### Problem details
Below is a listing. Copy each line of it that holds the word "Cmcm".

==========

First-principles data

Within r2SCAN, Mg₄SiGe₃N₈ in P4̄, no. 81 is found to have a calculated minimum direct band gap of 3.614 eV.

Within CAM-B3LYP, CsLaCdSe3 in Cmcm is found to have a calculated minimum direct band gap of 5.868 eV.

Within LDA, CH₄N₂O in Pnma, no. 62 is found to have a calculated minimum direct band gap of 5.018 eV.

Within GW (G0W0 from HSE06), NaLaO₂ in I4₁/amd, no. 141 is found to have a calculated minimum direct band gap of 5.269 eV.

Within evGW0@r2SCAN, CsAuSe2 in P4/mbm (at 2 GPa) is found to have a calculated minimum direct band gap of 2.640 eV.

Within DD-RSH-CAM, CuC₂N₃ in Pnma, no. 62 ((001) in-plane biaxial strain of +2%) is found to have a calculated minimum direct band gap of 5.865 eV.

Within r2SCAN0, SnGeSe4 in P-42c is found to have a calculated minimum direct band gap of 2.058 eV.

Experiment gives La3TaO7 (Cmcm) a band gap of 4.6 eV (orthorhombic weberite). Within r2SCAN, weberite-type La₃TaO₇ is found to have a calculated minimum direct band gap of 4.072 eV.

Within DD-RSH-CAM, C₄H₁₀N₂S₄ in P2₁/c, no. 14 (applied [010]–[001] shear of +3%) is found to have a calculated minimum direct band gap of 2.814 eV.

In experiments on CuBS2 (I-42d), the optical gap is 3.61 eV (at an unstated temperature, by diffuse reflectance, on a powder). Within HSE06, CuBS2 in I-42d (+1.6% biaxial strain in the (100) plane, other dimensions held) is found to have a calculated minimum direct band gap of 2.885 eV, a total energy per atom referenced to zero strain of 5.469 meV per atom and a mean biaxial stress (tension positive) of 4.006 GPa.

Within LC-ωPBE, beta-Zn₂P₂O₇ is found to have a calculated minimum direct band gap of 12.30 eV and a median optical transition energy of 20.41 eV.

Within HSE06, K₃TaSeTe₃ in R3m, no. 160 (under uniaxial strain of +1% in the [0001] direction, other dimensions fixed) is found to have a calculated minimum direct band gap of 2.065 eV and an orientationally averaged effective hole mass (harmonic average) of 0.713 mₑ.

Ag2SiS3 in P21/c (+3% biaxial strain in the (001) plane) was studied in M06-2X, where its calculated minimum direct band gap equals 5.354 eV.

Te₂PtS₆ in C2/m, no. 12 (uniaxially strained by -0.75% along [010]) was studied in rev-vdW-DF2, where its calculated minimum direct band gap equals 0.568 eV.

Within B1WC, brownmillerite-type Sr₂In₂O₅ is found to have a calculated minimum direct band gap of 2.178 eV.

C₂N₄O₄Se₃ in C2/c, no. 15 was studied in HSE06+D3(BJ), where its calculated minimum direct band gap equals 1.865 eV and its orientationally averaged effective hole mass (harmonic average) equals 3.363 mₑ.

SnIBr2 in C2/m (-2% biaxial strain in the (001) plane) was studied in r2SCANh, where its calculated minimum direct band gap equals 3.110 eV.

In experiments on CuGaTe2 (I-42d), the band gap is 1.23 eV (chalcopyrite). chalcopyrite CuGaTe₂ was studied in GW (G0W0 from PBE), where its calculated minimum direct band gap equals 0.966 eV.

Within HSE06, MgB₂Se₄ in I4/m, no. 87 (cell parameters taken from MgB₂S₄) is found to have a calculated minimum direct band gap of 2.054 eV.

In the lab, unstrained Li3VO4 (Pmn21) shows an optical gap of 3.87 eV (single crystal, UV-visible transmission edge). Within HSE06, Li3VO4 in P2/c (-3% uniaxial strain along [010], other dimensions held) is found to have a calculated minimum direct band gap of 3.928 eV, a total energy per atom referenced to zero strain of 5.334 meV per atom and a uniaxial stress (tension positive) of -6.517 GPa.

Within B1WC, ZrAs₂O₆F₂ in P3̄m1, no. 164 is found to have a calculated minimum direct band gap of 5.620 eV.

Within SCAN, In₂GaAlO₄ in I4̄, no. 82 is found to have a calculated minimum direct band gap of 2.138 eV.

Within B1WC, ScGe2BiTe5 in P3m1 (-1% biaxial strain in the (0001) plane) is found to have a calculated minimum direct band gap of 1.260 eV.

Experiment gives unstrained CaTiO3 (orthorhombic perovskite, Pnma) a smallest direct gap of 3.5 eV (Gamma-Gamma, approximate). tetragonal CaTiO₃ perovskite (applied [100]–[001] shear of +0.75%) was studied in HSE06, where its calculated minimum direct band gap equals 3.835 eV, its total energy per atom referenced to zero strain equals 0.218 meV per atom and its σ_shear equals 0.920 GPa.

Mg₂WMoN₄ in P6̄m2, no. 187 was studied in PBEsol, where its calculated minimum direct band gap equals 1.588 eV.

Al₄SnSiTe₂ in I4̄, no. 82 ((001) biaxial strain, ε∥ = +2%, ε⊥ = 0) was studied in HSE06, where its calculated minimum direct band gap equals 1.573 eV, its total energy per atom referenced to zero strain equals 7.940 meV per atom and its mean biaxial stress (tension positive) equals 2.166 GPa.

Cd₆S₂Se₃Te in Cm, no. 8 ((001) in-plane biaxial strain of -1.6%) was studied in PBEsol, where its calculated minimum direct band gap equals 0.209 eV.

Within HSEsol, Mg3Ga2O6 in R3m is found to have a calculated minimum direct band gap of 4.460 eV.

PbHg₄Se₅ in I4̄m2, no. 119 was studied in AM05, where its calculated minimum direct band gap equals 0.196 eV.

Within B1WC, PdPtSe₂O₆ in P1̄, no. 2 (uniaxially strained by -2% along [001]) is found to have a calculated minimum direct band gap of 2.656 eV.

PbCd₃S₄ in Pm, no. 6 was studied in B3LYP, where its calculated minimum direct band gap equals 2.879 eV and its median optical transition energy equals 6.352 eV.

Within GW (G0W0 from r2SCAN), MgZn5Se2Te4 in P3m1 is found to have a calculated minimum direct band gap of 2.000 eV.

==========

### Answer for the task
Within CAM-B3LYP, CsLaCdSe3 in Cmcm is found to have a calculated minimum direct band gap of 5.868 eV.
Experiment gives La3TaO7 (Cmcm) a band gap of 4.6 eV (orthorhombic weberite). Within r2SCAN, weberite-type La₃TaO₇ is found to have a calculated minimum direct band gap of 4.072 eV.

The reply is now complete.